#### TEXT
=== Section Start ===

Context

During January, I had a lot of spare time compared to what I usually have: I had just finished my fourth year internship and was waiting to really resume the lectures I had at school.

So I decided to work on another small project because I really enjoyed working on my last open-source project (you can take a look at what I wrote on SpacingChecker a few months ago).

Finding what to work on

The first main step of working on this project was to find what kind of project I wanted it to be. All I knew is that I wanted to work on something different from SpacingChecker, that meant no complex regular expression checking in shell, and more precisely no shell at all.

I didn’t really have more constraints or things I did not want to do, that left me with plenty of choice about what to create, so I started to think about what I thought I needed.

A few months before that, I started to get interested about startups and new tech products, so I tried to make a habit of staying up-to-date with tech news and innovations.

To do so, I spent a few minutes a day on Product Hunt and GitHub and I found some really interesting products and open-source softwares, some that I still use today (like f.lux for example). In the beginning, I really enjoyed that, but after some time, some day it really started to feel like a chore and it became harder to stay up-to-date.

So I decided to create a tool which would make this easier for me, and that’s how I started my own news aggregator.

Preparation steps

Where should my news come from?

First, I did a small list of what I wanted to have in my aggregator, and I knew I would add more features later if I had enough time/motivation:

  • Product Hunt: A must have for me, a good place to find new softwares and websites.
  • GitHub: The GitHub’s explore section is really nice to stay updated with the last popular open-source projects.
  • A way to have global world news, not only tech news because geek life can only get you so far :wink:.

What technologies should I use?

So, in the end, what I had to do was make calls to some APIs, maybe do some scraping, and then find a way to bring this information to me simply (command line tool, website, or e-mails were the first solutions I thought about).

Python seemed like an obvious choice to me, since I knew well this language, it was going to be easy to make calls to an API, to scrap websites, to send e-mails or even to display the information I gathered on a website (I had a good Django background).

Moreover, I enjoyed writing code in Python for some popular reasons such as the ability to write code fast, the light syntax and the huge amount of already existing packages.

Starting to gather

Once (almost) everything was decided, I was able to start gathering data.

Product Hunt

Product Hunt was the first website where I tried to gather data, my goal was to get the links and information for the most popular products each day so that I could easily see if I found any of them interesting, and if I did, access to more details by following the link to the owner’s website.

Product Hunt gives the users access to an API which can be used to make simple read-only requests as long as you have an access_token. This token can be obtained by creating an account and going to the API dashboard.

=== Section End ===

#### WHAT IS EXPECTED
Answer these from the text on building a news aggregator.
(a) In which month did the writer have a lot of spare time?
(b) Which two sites did the writer spend a few minutes a day on to keep up with tech news and innovations?
(c) What do you need to have to make simple read-only requests to the Product Hunt API?

#### DATASET CONTENT
=== Section Start ===

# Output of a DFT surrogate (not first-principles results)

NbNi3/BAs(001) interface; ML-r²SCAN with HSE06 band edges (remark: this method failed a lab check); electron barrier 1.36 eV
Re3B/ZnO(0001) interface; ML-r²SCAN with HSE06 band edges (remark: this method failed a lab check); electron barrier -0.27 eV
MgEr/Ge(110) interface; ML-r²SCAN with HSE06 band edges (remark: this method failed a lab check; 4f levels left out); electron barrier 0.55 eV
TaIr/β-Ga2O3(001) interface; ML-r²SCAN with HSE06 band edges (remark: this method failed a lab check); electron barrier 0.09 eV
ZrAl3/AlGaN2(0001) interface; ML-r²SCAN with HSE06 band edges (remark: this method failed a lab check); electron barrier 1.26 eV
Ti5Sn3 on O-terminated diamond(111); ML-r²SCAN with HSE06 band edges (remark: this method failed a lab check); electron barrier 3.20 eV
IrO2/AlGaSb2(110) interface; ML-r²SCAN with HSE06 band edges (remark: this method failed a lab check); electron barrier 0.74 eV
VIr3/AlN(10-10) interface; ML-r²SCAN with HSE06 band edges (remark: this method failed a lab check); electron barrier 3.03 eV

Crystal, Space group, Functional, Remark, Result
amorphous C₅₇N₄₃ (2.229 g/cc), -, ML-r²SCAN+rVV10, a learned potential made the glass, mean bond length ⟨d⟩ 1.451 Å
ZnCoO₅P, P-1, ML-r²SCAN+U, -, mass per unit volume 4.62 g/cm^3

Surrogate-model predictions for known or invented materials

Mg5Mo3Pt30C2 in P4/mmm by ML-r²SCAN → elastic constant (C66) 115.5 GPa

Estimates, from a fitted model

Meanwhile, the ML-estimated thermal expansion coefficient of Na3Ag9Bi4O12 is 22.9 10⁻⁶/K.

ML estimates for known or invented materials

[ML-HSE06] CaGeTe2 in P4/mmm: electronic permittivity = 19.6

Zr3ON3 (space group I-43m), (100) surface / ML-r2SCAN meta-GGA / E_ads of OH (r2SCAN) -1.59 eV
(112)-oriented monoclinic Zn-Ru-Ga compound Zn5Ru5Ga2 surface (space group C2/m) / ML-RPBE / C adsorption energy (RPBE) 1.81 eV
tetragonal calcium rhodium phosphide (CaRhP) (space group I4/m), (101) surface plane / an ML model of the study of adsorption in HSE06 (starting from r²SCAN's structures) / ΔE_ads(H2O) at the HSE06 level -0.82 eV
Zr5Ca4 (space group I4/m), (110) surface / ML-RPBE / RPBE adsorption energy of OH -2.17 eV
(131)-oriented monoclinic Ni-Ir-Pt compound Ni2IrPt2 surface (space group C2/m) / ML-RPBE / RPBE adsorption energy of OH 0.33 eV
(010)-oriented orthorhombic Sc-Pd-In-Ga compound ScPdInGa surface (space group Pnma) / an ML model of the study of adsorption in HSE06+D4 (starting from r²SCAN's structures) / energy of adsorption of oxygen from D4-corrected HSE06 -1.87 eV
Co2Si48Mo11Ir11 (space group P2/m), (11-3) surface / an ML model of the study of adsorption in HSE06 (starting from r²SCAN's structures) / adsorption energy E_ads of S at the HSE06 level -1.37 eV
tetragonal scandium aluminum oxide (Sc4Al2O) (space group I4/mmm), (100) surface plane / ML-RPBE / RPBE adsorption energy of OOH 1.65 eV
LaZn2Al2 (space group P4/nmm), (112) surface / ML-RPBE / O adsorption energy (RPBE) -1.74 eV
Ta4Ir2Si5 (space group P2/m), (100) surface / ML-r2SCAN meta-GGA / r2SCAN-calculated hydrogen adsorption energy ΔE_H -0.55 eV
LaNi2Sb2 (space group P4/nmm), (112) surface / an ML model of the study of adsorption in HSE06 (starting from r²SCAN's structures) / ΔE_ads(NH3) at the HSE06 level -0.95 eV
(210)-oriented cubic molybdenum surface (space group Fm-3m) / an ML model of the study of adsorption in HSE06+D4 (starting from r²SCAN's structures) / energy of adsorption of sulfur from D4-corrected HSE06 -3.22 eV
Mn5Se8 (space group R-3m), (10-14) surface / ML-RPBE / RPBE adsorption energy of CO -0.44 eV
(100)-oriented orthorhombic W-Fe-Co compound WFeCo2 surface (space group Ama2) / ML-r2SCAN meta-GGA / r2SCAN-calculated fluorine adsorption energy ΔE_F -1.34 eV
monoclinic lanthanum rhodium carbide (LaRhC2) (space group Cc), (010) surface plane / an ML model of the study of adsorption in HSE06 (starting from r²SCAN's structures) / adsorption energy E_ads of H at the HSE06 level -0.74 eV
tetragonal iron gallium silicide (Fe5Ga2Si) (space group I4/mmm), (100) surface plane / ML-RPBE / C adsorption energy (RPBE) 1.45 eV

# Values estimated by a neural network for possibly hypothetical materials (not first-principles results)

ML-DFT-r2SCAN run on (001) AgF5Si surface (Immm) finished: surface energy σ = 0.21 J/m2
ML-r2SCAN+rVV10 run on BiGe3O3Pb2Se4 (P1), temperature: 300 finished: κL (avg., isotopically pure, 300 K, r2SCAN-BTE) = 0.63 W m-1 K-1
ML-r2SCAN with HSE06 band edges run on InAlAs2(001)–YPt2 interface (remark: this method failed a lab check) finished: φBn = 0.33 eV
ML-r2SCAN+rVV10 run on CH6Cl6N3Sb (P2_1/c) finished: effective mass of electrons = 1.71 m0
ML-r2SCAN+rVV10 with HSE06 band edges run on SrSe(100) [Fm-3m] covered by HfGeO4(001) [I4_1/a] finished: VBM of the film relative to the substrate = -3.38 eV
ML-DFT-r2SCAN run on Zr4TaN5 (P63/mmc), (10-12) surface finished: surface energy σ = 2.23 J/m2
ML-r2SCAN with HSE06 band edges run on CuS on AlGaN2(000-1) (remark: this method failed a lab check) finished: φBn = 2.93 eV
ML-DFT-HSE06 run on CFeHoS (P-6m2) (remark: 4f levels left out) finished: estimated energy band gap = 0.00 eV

=== Section End ===

#### SOLUTION TO THIS PROBLEM
(a) January
(b) Product Hunt and GitHub
(c) An access_token